Behind Real Snow with Jussi Oksanen
Jussi Oksanen has it dialed. With over fifteen years of professional snowboarding in the bag he knows the drill, and what a drill that is! He operates like a Black Ops soldier, living in Southern California full time with his wife and kids, but quietly disappearing for a week here or there in order to compile the consistently high-end footage that has earned him honors as one of the most respected snowboarders around.
Fellow Burton rider Mikey Rencz put Oksanen's routine to the test this season, filming mainly in an around the Whistler backcountry. Here, he interviews the Finnish legend and expels the rigors of another season spent on the shred. --Nate Deschenes
Mikey Rencz: How did this year stack up against years past?
Jussi Oksanen: This year was pretty fun. We had a really small crew -- most of the season it was just you and I. We also hit quite a few new jumps and explored some new zones, which is always fun.
I had a bit of a rough run this year though, as far as injuries were concerned (broke a few bones in my face, tweaked my ankle and my shoulder), so that kind of held me back a bit.
I was stoked to be at the Ultra Natural, too, and get to ride with a bunch of friends that usually don't get to ride together in the winter.
Did you have a favorite day filming this season?

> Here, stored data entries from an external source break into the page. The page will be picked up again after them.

["Si", 0.2923, 0.8968, 0.274], ["O", 0.8084, 0.6435, 0.6403], ["O", 0.4275, 0.4343, 0.3549], ["O", 0.2813, 0.4386, 0.7617], ["O", 0.8198, 0.8325, 0.4337], ["Si", 0.5466, 0.5657, 0.3226], ["O", 0.8321, 0.0558, 0.4833], ["H", 0.1722, 0.5184, 0.233], ["H", 0.9379, 0.187, 0.2438], ["H", 0.1219, 0.974, 0.2185], ["H", 0.4228, 0.3774, 0.2128], ["H", 0.7886, 0.0775, 0.8992], ["H", 0.7495, 0.7518, 0.9089], ["H", 0.0479, 0.8956, 0.9022], ["H", 0.3224, 0.3465, 0.8681]]}, "definitions": "The barrier for holes is the channel's valence edge less the insulator's, and that for electrons is the insulator's conduction edge less the channel's. By our own rule, the glass's valence edge passes over one filled level for every 20 anions, which in oxides usually puts it 0.2 to 0.7 eV under the highest, and with nitrogen can put it further. Its conduction edge passes over up to as many empty levels that are spread over fewer than ten atoms.", "run_times": ["r²SCAN and HSE06 on the channel in our DFT code, 2 runs (3 to 12 atoms): 22 to 28 s each on 16 vCPUs (AMD EPYC, Intel Xeon).", "melt, quench and vibrations of the glass with PET-MAD, 6 runs (115 atoms): 929 to 3,135 s each on 4 vCPUs (AMD EPYC, Intel Xeon).", "r²SCAN relaxation of the glass in our DFT code, 6 runs (115 atoms): 183 to 496 s each on 16 vCPUs (AMD EPYC, Intel Xeon).", "levels of the glass in our DFT code, once with HSE06 and twice with dielectric-dependent PBE0, 6 runs (115 atoms): 244 to 432 s each on 16 vCPUs (AMD EPYC, Intel Xeon).", "melt and quench of the film with PET-MAD, 16 runs (139 atoms): 1,006 to 2,471 s each on 4 vCPUs (AMD EPYC, Intel Xeon).", "relaxation of the sheet on the film with PET-MAD and D3, 16 runs (175 atoms): 314 to 818 s each on 4 vCPUs (AMD EPYC, Intel Xeon).", "r²SCAN+rVV10 relaxation of the stack in our DFT code, 16 runs (175 atoms): 59 to 220 s each on 16 vCPUs (AMD EPYC, Intel Xeon)."]}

polarisation beyond it. The motion and its forces are only those within the cell. By the forces that set off that motion, the phonons' mean energy is 70 meV, and so the Huang–Rhys factor is 22. That makes the band 0.78 eV wide at half its height in the cold, and 0.83 eV at 300 K. The two states' parabolas cross 0.90 eV up, which is the classical barrier to capture without light. Any error in HSE06's gap passes into these energies.", "At a charge of 0 the electron is loosely trapped. In our tests such ones came out up to 1.1 eV deeper than in HSE06, so that charge's energy and levels aren't settled.", "These numbers aren't settled, and are only for information. The charges that came out stable are +1, 0 and −1. With the Fermi level at the valence-band top, the formation energy came out at 1.91 eV at a charge of 0. A localised carrier's energy is from an orbital of the distorted cell without it, and moves with its band edge from r²SCAN to HSE06. Counted from the valence-band top, the runs put the level (+1/0) at 3.90 eV and the level (0/−1) at 4.26 eV.", "N₂ is taken as no richer than at 1000 K and 1 bar, and all else is at 0 K. With the Fermi level less than 1.99 eV above the valence-band top its energy is below zero, so it would form until it had pushed the Fermi level back. No growth is in equilibrium with so unstable a crystal. Its own atoms' chemical potentials are on average 0.14 eV higher than those that are used, and one element's may be many times that, which would shift the formation energies, but not the levels.", "HSE06 often makes so wide a gap too narrow, by a few tenths of an eV or, in the widest, by over 2 eV, so levels may lie further from one edge or both than is given, and one just inside the true gap may be missed. The edges' error also passes into the formation energies of charged states, and of those with a shallow or localised carrier.", "The chemical potentials rest on energies at 0 K in r²SCAN, by our DFT code, of the elements, the host and any competing phases, each relaxed within its symmetry and searched for lower magnetic states in small cells. Those phases were picked from lists of known and predicted crystals by earlier calculations and learned potentials' estimates, so one may have been missed. Unmeasured cells that seem to be only the host with a little of the guest weren't counted."], "on HSE06": ["Our DFT code then relaxed the perfect cell and six of the defect's structures in HSE06, on the same lattice. The perfect cell's atoms moved by up to 0.01 Å, which gained 0.01 eV, and the defect's structures were given the same moves beforehand. The valence-band top is the perfect cell's highest level, moved by HSE06's step from its k-point to the true top. The gap of 5.05 eV is HSE06's by our DFT code on r²SCAN's structure, less the 0.03 eV by which relaxing narrowed it at the cell's k-point.", "At each structure's end our DFT code searched for a lower electronic state, with the net spin free. The atoms were held in that search, so it can miss a state that is lower only once they have moved. For the states that count it found none more than 0.03 eV lower.", "With r²SCAN, VASP also relaxed the states that are stable or nearly so in a larger supercell, of 240 atoms whose images lie 14.4 Å apart, and corrected them likewise. That changed their energies by −0.01 eV at +1, 0.00 eV at 0, −0.17 eV at −1, −0.30 eV at −2 and +0.27 eV at −3. HSE06 wasn't run in that cell, and its energies at those charges are given the same changes. Any other charge takes the change of the nearest one that was repeated without a trapped carrier. Where its own electron is spread and not trapped, that state takes the change of the one without it.", "As the Fermi level rises through the gap, the defect's charge goes from +1 to −1, then −2. (+1/−1) lies 4.02 eV above the valence-band top and 1.04 eV below the conduction-band bottom. It takes more than one electron at once (negative U), and there the charge 0 lies 0.35 eV higher. (−1/−2) lies 5.04 eV above the valence-band top and 0.01 eV below the conduction-band bottom.", "Counting from the valence-band top, the study from r²SCAN's energies, in HSE06's gap of 5.08 eV on r²SCAN's structure, has (+1/0) at 3.90 eV; (0/−1) unsettled at 4.26 eV. That study's energy at a charge of 0 isn't plain r²SCAN's, whose self-interaction tends to spread a carrier. The trapped electron's energy is taken from its orbital, as calculated in the same structure without that carrier. Not all of that study's levels are settled.", "At a charge of +1, it has 4 N at 1.83 to 1.89 Å, where Al had 4 N at 1.84 to 1.92 Å. At a charge of −1, it has 3 N at 1.93 to 1.98 Å, where Al had 4 N at 1.84 to 1.92 Å (of which 1 N is now 2.51 Å away). At a charge of −2, with one unpaired electron and 64% of the atoms' spin on three Al, one Ge and three N, it has 3 N at 1.96 Å, where Al had 4 N at 1.84 to 1.92 Å (of which 1 N is now 2.52 Å away), and lies 0.3 Å off the site.", "The defect's own relaxation in HSE06 gained 0.02 eV at +1, 0.02 eV at 0, 0.03 eV at −1, 0.03 eV at −2 and 0.02 eV at −3. With self-interaction taken out, the study in r²SCAN traps an electron 1.18 eV from the conduction-band bottom, at a charge of 0. Methods can differ by half an eV or more on such a carrier, even on one structure.", "The following capture's numbers are only for information, and aren't settled, since one of its two states isn't counted as stable. At a charge of −1 the defect can capture a hole from the valence-band top, which frees 3.67 eV. The atoms then move, by 4.3 amu^½ Å in mass-weighted distance, and give 1.34 eV to phonons, so the emission peaks at 2.34 eV. Of that relaxation, 0.23 eV is the correction for the cell's size, mostly for the ions' polarisation beyond it. The motion and its forces are only those within the cell. By the forces that set off that motion, the phonons' mean energy is 69 meV, and so the Huang–Rhys factor is 19. That makes the band 0.72 eV wide at half its height in the cold, and 0.77 eV at 300 K. The two states' 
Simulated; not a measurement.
{"formula": "Y6NiGa2", "space_group": "P-62m", "property": "relaxed structure and formation energy", "method": {"name": "r²SCAN", "program": "dft", "known_error": "On magnetic metals in our tests, it missed measured formation enthalpies by 0.08 eV per atom and volumes by 2% on average. Its competing phases and elements may have used any of our builds. Put on one zero, their energies agreed within 0.13 meV per atom in nine of ten, but about one magnetic run in fifty ended in another state."}, "notes": ["A learned potential took the relaxation's first steps, and DFT finished it. No distortion of lower symmetry was looked for, except any that an order of spins or orbitals brings, so the crystal may be unstable against one.", "The hull is built from a list of measured and predicted phases of these elements, in the same method. Most of those were relaxed by a learned potential and then loosely by DFT, which in a few left the potential's cell as it was.", "In our tests the cohesive energies of 22 transition metals missed by 0.4 eV per atom on average, and a compound carries its elements' errors in proportion.", "The states at the Fermi level are averaged over about 0.1 eV.", "A label such as Y1 counts that element's sites, in the structure's order.", "The formation energy is relative to hcp Y (ferromagnetic in r²SCAN, unlike the real metal; the moments lower that metal by about 40 meV per Y atom), ferromagnetic fcc Ni and α-Ga.", "Our list of phases has no other structure of this formula, so none was compared.", "r²SCAN can give a metal moments that are too large, or that the real one lacks, and can choose the wrong order."], "values": {"formation_energy_eV_per_atom": -0.409, "energy_above_hull_meV_per_atom": 45, "cohesive_energy_eV_per_atom": 4.3, "band_gap_eV": 0.0, "states_at_fermi_level_per_eV_per_atom": 0.7, "unenhanced_sommerfeld_coefficient_mJ_per_K2_per_mol_of_atoms": 1.64, "density_g_per_cm3": 5.22, "volume_Å3_per_atom": 25.86, "magnetic_order": "ferromagnetic", "kind_of_order_is_decided_in_this_method": true, "net_moment_μB_per_formula_unit": 2.91, "dimensions_of_bonding": 3, "is_polar": false, "nearest_neighbours_Å": {"Y–Ni": 2.79, "Y–Ga": 3.18}, "neighbours": {"Y1": "4 Ga at 3.18 Å, 1 Ni at 3.45 Å and 8 Y (2 at 3.49, 4 at 3.55 and 2 at 3.78 Å)", "Y2": "2 Ni at 2.79 Å (85° apart), 2 Ga at 3.26 Å and 8 Y (2 at 3.49, 4 at 3.55 and 2 at 3.56 Å)", "Ni": "9 Y (6 at 2.79 and 3 at 3.45 Å)", "Ga": "9 Y (6 at 3.18 and 3 at 3.26 Å)"}, "shortest_distances_of_other_pairs_Å": {"Ni–Ni": 3.78, "Ga–Ga": 3.78}, "lowest_mixture_of_other_formulas": [{"formula": "Y3Ga2", "space_group": "I4/mcm", "share_of_atoms": 0.556, "formation_energy_eV_per_atom": -0.653, "structure_is_from": "the Materials Project"}, {"formula": "Y3Ni", "space_group": "Pnma", "share_of_atoms": 0.444, "formation_energy_eV_per_atom": -0.206, "structure_is_from": "the Materials Project"}], "energy_above_that_mixture_meV_per_atom": 45}, "structure": {"cell": {"a": 8.434, "c": 3.777}, "sites": [["Y", "3f", 0.4085, 0, 0], ["Y", "3g", 0.7563, 0, 0.5], ["Ni", "1a", 0, 0, 0], ["Ga", "2d", "1/3", "2/3", 0.5]], "relaxed_in": "r²SCAN", "before_relaxation": {"source": "a calculated one from the Alexandria database", "space_group": "P-62m", "cell": {"a": 8.477, "c": 3.725}, "sites": [["Y", "3f", 0.4064, 0, 0], ["Y", "3g", 0.7569, 0, 0.5], ["Ni", "1a", 0, 0, 0], ["Ga", "2d", "1/3", "2/3", 0.5]]}}, "run_times": {"relaxation_and_ground_state": ["The learned potential PET-OMat, first guess at the structure, which DFT may not use (9 atoms): 10 s on 4 vCPUs (AMD EPYC).", "r²SCAN single point, 7 runs (9 atoms): from 16 s (275 k-points, light settings) to 63 s (468 k-points, spin-polarised) on 4 vCPUs (AMD EPYC), summing to 4.2 min.", "r²SCAN single point, 7 runs (spin-polarised): from 33 s (9 atoms, 275 k-points, light settings) to 1.8 min (18 atoms, 216 k-points, light settings) on 16 vCPUs (AMD EPYC), summing to 6.9 min.", "r²SCAN relaxation, 2 runs (spin-polarised): 23 s (9 atoms, 250 k-points, 5 steps) and 43 s (18 atoms, 84 k-points, 4 steps) on 16 vCPUs (AMD EPYC).", "r²SCAN single point with band energies (9 atoms, 468 k-points, bands at 108 k-points, spin-polarised): 31 s on 16 vCPUs (AMD EPYC).", "Together these used 2.6 vCPU-hours."]}}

One of the first days the season we went up in the trees to shoot some pillows and stuff in a snowstorm. It was snowing so hard the whole time and the snow was already about five-feet deep -- borderline too deep.
I tried this double line and it took me a few tries to even get speed to the second take off as the snow was so deep -- full on submarine style. When we got back to the sleds after hiking all day, they were totally buried in pow. It must have snowed about two feet while we were filming. Pretty nice way to start the filming for the season!
What was your best trip of the year?
The best trip was our trip up north to Stewart, B.C. We had good snow and the full days of sun. At this point it's good to find yourself somewhere where there are no other crews. It's also really beautiful up there. It's low elevation but it has more of that Alaska feel, compared to Whistler.
How many times did you cross the border with a black eye?
[Laughs] Only once when I broke my nose! It looked pretty rough; I'm surprised they let me back in to the country.
Do you have a favorite tool to bring in the backcountry?
I don't know if you can call it a tool ... maybe more of a toy. The Burton Fishcuit is a board that you can ride with out the bindings, so it's pretty much like surfing on snow.
That was one of the highlights of the season: At lunch break, or after the day was done, to do a few Fishcuit runs. It's so much fun and it kind brings back the old school vibe to life that I had when I started snowboarding.
What was your longest day in the backcountry this year?
One day was probably about fourteen hours. On the way back we rode 30 miles in the dark. It's not such a good idea, crossing glaciers in pitch black. I was thinking about bowls of pasta the whole way sledding back...
How many features did you build that just didn't work out as planned?
I don't know! It's funny, it doesn't matter how many jumps you have built in your life, there are always some that you build wrong or that just don’t work out. Probably at least five jumps that didn't work, so not too bad -- the year before was worst, so we are getting better.
What was the longest time you spent away from home and your family this year?
Longest trip was two weeks, that's about the longest I go at one time. Usually there are windows in between storms and good weather, so that's when I head back home for a couple of days and then shoot back up when it's looking good again. It's nice to charge my batteries and be all stoked to get back in to filming each time again.
Is your Real Snow part stand-alone footage or will we be able to see it somewhere else too?
Some of the footage will be in the new Burton movie, plus a lot more. Real Snow is only a 90-second part, so it only allows you to show about twelve shots. In the movie we can show multiple angles and a bunch of other shots that didn't make it in.